Thankfully, things are slightly different in the most popular segment, as the average price for an electric SUV has dropped significantly in both Europe and the US. More specifically, in a matter of six years, prices nearly halved from €109,506 ($109,056) to €57,461 ($57,225) in Europe, and from €99,874 ($99,464) to €54,026 ($53,804) in the US. Despite the progress though, the numbers remain higher than the average price of an ICE-powered SUV which currently is €44,373 ($44,191) in Europe and €43,514 ($43,335) in the US. In China, the average electric SUV not only costs considerably less at €35,512 ($35,366), but it’s also 5% cheaper than gasoline SUVs in the same market.
EV Incentives Make A Difference
China is well ahead in terms of electric car affordability thanks to the incentive program which helped it become the world’s largest market for EVs. While the Chinese government plans on scaling down its policies reducing the industry’s reliance on incentives, this will happen gradually so it won’t affect the market stability.

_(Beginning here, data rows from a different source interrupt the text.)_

Surrogate-model predictions for known or invented materials (not calculations).

[ML-r2SCAN meta-GGA] CaBiF5 (P21/c): static dielectric constant = 13
[ML-r2SCAN+U and HSE06] rhombohedral B6 Fe1 O18 Sc1 Sr6 (R-3, #148): static dielectric constant = 11
[ML-r2SCAN+rVV10 and PBEsol] tetragonal K1 Te4 Y1 (I-42m, #121): static dielectric constant = 16
[ML-r2SCAN and HSE06] monoclinic Bi1 F1 O4 W1 (P2_1/c, #14): static dielectric constant = 28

YFe2B2(101) slab (I4/mmm) / ML-r2SCAN / workfunction: 4.47 eV
a-Mg0.7Ge0.3O1.3/GaN interface / ML-r²SCAN with hybrid band edges (remark: a learned potential made the glass; this method failed a lab check) / conduction band offset (Mg0.7Ge0.3O1.3 relative to GaN): 1.11 eV
ordered La3SiTe1.5Se0.5 (C2/m) / ML-r2SCAN / formation energy: -1.64 eV atom⁻¹
Cs13Nb2In6P10 (P-1) / ML-r²SCAN+rVV10 / effective mass of electrons: 3.7 m₀
largely disordered CuNb in contact with a-ZrO2 / ML-r2SCAN (remark: a learned potential made the glass; this method failed a lab check) / effective work function: 3.78 eV
manganese(II,III) oxide (P42/mbc) / ML-r²SCANh (remark: without LO-TO splitting) / ω_max(Γ): 661 1/cm
Y2Zn3Sn(111) slab (Pmm2) / ML-r2SCAN / workfunction: 3.71 eV
Pb(001) on CaF2(111) (fluorite structure) / ML-r²SCAN+rVV10 (remark: this method failed a lab check) / work of separation: 0.24 J m⁻²
cubic VH2(110) on top of cubic BaO(100), lattice match 2 / ML-r²SCAN+rVV10 with HSE06 band edges (remark: this method failed a lab check) / n-type Schottky barrier: 0.23 eV
ordered Ba0.5Ca0.5YBS4 (I-4m2) / ML-r2SCAN / predicted bandgap energy: 2.09 eV
Zn9Ru3RhW3 (P-3m1), Rh and W on each other's sites, charge: 0 / ML-r2SCAN / energy required to interchange two atoms on nearby lattice sites: 0.33 eV
LaH2/CdS(0001) / ML-r2SCAN / interface energy E_int: -2.34 J m⁻²
Si0.45La0.36Ti0.19O1.324N0.331 glass / ML-HSE06 (remark: a learned potential made the glass) / predicted band gap including tail states: 3.74 eV
Si26Sb30Te44 glass / ML-r²SCAN with HSE06's shift (remark: a learned potential made the glass; this method failed a lab check) / predicted Tauc gap: 0.72 eV
CsRbSiTe3 (P2/m) / ML-r²SCAN+rVV10 / predicted bandgap energy: 1.38 eV
Si14Te59Se27 glass / ML-r2SCAN (remark: a learned potential made the glass) / εs: 19.1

Things are quite different in the US, where only 21 out of the 72 currently available EVs are eligible for the incentives. This is because government policy requires the vehicles to be assembled in North America in order to grant a tax credit of up to $7,500, while in the near future we expect more similar restrictions related to battery components. The EV incentives currently apply to a price point of up to $55k for sedans and up to $80k for trucks/SUVs, while there are also some income-based restrictions for EV buyers.
In Europe, each country has its own policy for EV incentives, with some of them going a long way during the past year. The goal is to boost EV sales in the Old Continent in order to meet the ambitious target of only zero-emission new vehicles by 2035. Still, if governments want people to still be able to afford a new electric car in the next decade, incentives should be targeted to the smallest and most popular segments for lower-income buyers.
*Prices have been converted from euro to USD in the current rate which was 1.004 at the time of writing in November 2022 and used to be 1.12 in September 2015.